For me the X-Men boils down to a few key things – a great team action comic, dealing with diversity and quick witted banter between characters. Uncanny has all of this nicely wrapped up in issue #1, whereas I felt Wolvie maybe only had two out of three of these attributes. It doesn’t just throw all of them together either, this is a comic of two halves – a serious sit down to discuss the way forward of the “extinction” team, followed nicely by their first mission. I really loved the transition between these though – it’s not just the case that a big red siren goes off to alert them of danger while they’re all sitting chatting. Instead we’re given a montage of what the team busies themselves with while there isn’t any impending doom scenarios.

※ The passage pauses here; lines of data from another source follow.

Simulation summary

ordered LaW₂Si₀.₅Ge₁.₅C (space group I4mm, tetragonal), under uniaxial strain of +1.6% in the [110] direction by PET-MAD-S 1.6 (machine-learned potential) -> mean atomic volume 16.9 Å³ per atom
ordered W₀.₇₅Mo₀.₂₅S₀.₇₅Se₁.₂₅ (space group P3m1, trigonal), +2% biaxial strain parallel to (0001) by GFN1-xTB (tight binding) (remark: doubtful: it relaxed to a cell whose proportions differ from the given one's by over 8%) -> mean atomic volume 18.9 Å³ per atom
Ag₂Ru₅ (space group I4/mmm, tetragonal) by PBEsol -> mean atomic volume 14.3 Å³ per atom
MgAg₂SnSe₄ (space group I4̄2m, tetragonal), +1% biaxial strain parallel to (100) by HSEsol -> mean atomic volume 26.8 Å³ per atom
ordered MgPb₂Te₀.₅S₀.₅Se₂ (space group C2/m, monoclinic) by PBEsol -> mean atomic volume 26.2 Å³ per atom
CaZrV₂O₈ (space group I4̄m2, tetragonal) by PET-MAD-S 1.6 (machine-learned potential) -> mean atomic volume 12.6 Å³ per atom
GaAlS₂Se (space group Cm, monoclinic), -0.5% biaxial strain parallel to (100) by HSE12 -> mean atomic volume 23.0 Å³ per atom
CuAlTe₂ (space group I4̄2d, tetragonal) by PET-OMAD-S (machine-learned potential) -> mean atomic volume 27.0 Å³ per atom
Ti₂GaC (space group R3m, rhombohedral) by PET-MAD-S 1.6 (machine-learned potential) -> mean atomic volume 13.6 Å³ per atom
In2GaAlAs4 (space group I-4) by PET-OMat-S+D3(BJ) (machine-learned potential) -> mean atomic volume 25.5 Å³ per atom
HfSn₂Se₅Te (space group Cm, monoclinic) by rVV10 -> mean atomic volume 28.1 Å³ per atom
In₃Al₂N₄As (space group R3m, rhombohedral), -2% biaxial strain parallel to (101̄0) by r2SCAN -> mean atomic volume 15.3 Å³ per atom
TiAl3 (space group Fmmm) by r2SCAN -> mean atomic volume 15.6 Å³ per atom
RbAcTe₂ (space group P6₃/mmc, hexagonal) by r2SCAN -> mean atomic volume 44.1 Å³ per atom
Ir2RhCu (space group P4mm) by r2SCAN -> mean atomic volume 13.5 Å³ per atom
ZrAlC₂ (space group P4/mmm, tetragonal) by revTPSS -> mean atomic volume 11.7 Å³ per atom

First-principles data

DFT-r2SCAN gives AlGaPt (R3̄m, rhombohedral) a net magnetic moment of 0.00 μB per atom.
DFT-r2SCAN predicts that YF3 (Pm-3m) has a net magnetic moment of 0.00 μB per atom.
DFT-r2SCAN predicts that PbLi₂O₃ (C2/c, monoclinic) has a net magnetic moment of 0.00 μB per atom.
r2SCAN+rVV10 predicts that Cs2SnS3 (C2/m) has a net magnetic moment of 0.00 μB per atom.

Computed values

rev-vdW-DF2 predicts that the band of the bend of SiH bonded to three Si (2 modes per cell) at the reacting site after the step GeH4(g) → GeH3* + H* (at an adatom and the nearest rest atom (bare Si and bare Si)) on clean Si(111)-2×2 with adatoms (lateral cell size 1.5 nm²) (remark: not checked against measurements; the product may have lower forms) has an infrared intensity (per cell, field normal to the surface) of 0.0 km/mol.
r2SCAN+rVV10 gives the band of the symmetric Si-C stretch of CH3 bonded to Si (mixed with the motion of the slab's own bonds; one mode per cell) at the reacting site before the step O-H* + O-SiMe2(NMe2)* → (O)2SiMe2* + HNMe2 (earlier: SiMe2(NMe2)2 binds at O-H and loses NMe2 as HNMe2) on a-SiO2 with 4.1 surface OH sites per nm² (lateral cell size 1.5 nm²) (remark: not checked against measurements; one small patch, and a learned potential made the glass; less sure, as it couples to atoms that were held) an infrared intensity (per cell, field normal to the surface) of 5.7 km/mol.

{"compound": "Ca2FeTl2O6", "space_group": "Cmce", "method": "PBE+U", "volume [Å³/atom]": 14.5}
{"compound": "HfZrNbS6", "space_group": "P3m1", "system": "-2.4% biaxial strain in the (0001) plane", "method": "PBE+D3(BJ)", "volume [Å³/atom]": 19.6}
{"compound": "SnSi4", "space_group": "R3m", "method": "DFT-r2SCAN", "volume [Å³/atom]": 22.8}
{"compound": "Ge3Si", "space_group": "P-3m1", "method": "GFN1-xTB (tight binding)", "volume [Å³/atom]": 23.7}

HSEsol run on C20H28Br2O4 (space group P21/c), at 4 GPa finished: calculated band gap E_g = 4.70 eV
HSE06+D3 run on Au2Bi2O2SSe (space group P4mm), on the lattice of Ag2Bi2O2SSe finished: calculated band gap E_g = 0.62 eV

Within HSE06+D3, triclinic C₆Al₂Cl₁₀N₂S₄ (P1̄) is found to have a calculated direct band gap of 1.514 eV and a m_h* (harmonic average over directions) of 3.494 m_0.
Within DFT-PBEsol, orthorhombic Ni₃Na₂O₄ (Immm) is found to have a calculated direct band gap of 0.163 eV.
chalcopyrite CuBSe2 (I-42d) (+1% biaxial strain in the (100) plane) was studied in r2SCANh, where its calculated direct band gap equals 2.386 eV and its median of the optical transition energies equals 5.732 eV.
Within DD-r2SCANH, hexagonal PdBaO₃ (P6₃/mmc) is found to have a calculated direct band gap of 4.003 eV.
Within DFT-PBEsol, trigonal Ge₂CdS₂Te (P3̄m1) is found to have a calculated direct band gap of 1.020 eV.
Within hybrid DFT (HSE06), monoclinic InCd₂AuSe₄ (Cm) is found to have a calculated direct band gap of 0.340 eV.
monoclinic SiSSe (P2₁/c) (+2% uniaxial strain along [001]) was studied in LC-ωPBE, where its calculated direct band gap equals 8.982 eV and its median of the optical transition energies equals 13.12 eV.
monoclinic C₂₀H₂₈Cl₂O₄ (P2₁/c) was studied in DD-r2SCANH, where its calculated direct band gap equals 6.888 eV.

Like film remakes of comics and books, there’s the fear that the writer will put in their own interpretation of a character, meaning they won’t turn out quite as you remember them, and there’s the same fear when it comes to reading comic characters by different writers. Gillen, however, treats each of these characters with respect, not favouring the development of any one in particular, each with their own personalities shining through. Everyone’s “voice” is spot on, and for some reason I felt reminded of Gillen himself when Scott (Cyclops) was giving his speech to the team. One down side to the schism is that Hank McCoy (Beast) isn’t in the Blue team featured in Uncanny – which is a shame, because if there was one character that Gillen could nail, it would be him, however we’re treated to equally sarcastic comments from Emma Frost instead, so it’s win-win.
I actually really enjoyed the artwork provided by Carlos Pacheco, Cam Smith and Frank D’Armata – a nice clean cut realistic portrayal of the team, adding to the seriousness of the book. I particularly loved the burnt orange sunrise colours of San Francisco that featured prominently throughout the book.
If I had one negative, it would be the issue’s cliffhanger – it all seems a little surreal for a serious X-Men book, but I could be wrong. This could just be the hook to get you to read the next issue where we’ll find that it isn’t as bizzare as we think. Overall though I enjoyed this more than Wolverine and the X-Men, but reckon that the two books work well together as the cornerstones of the new X-Men world.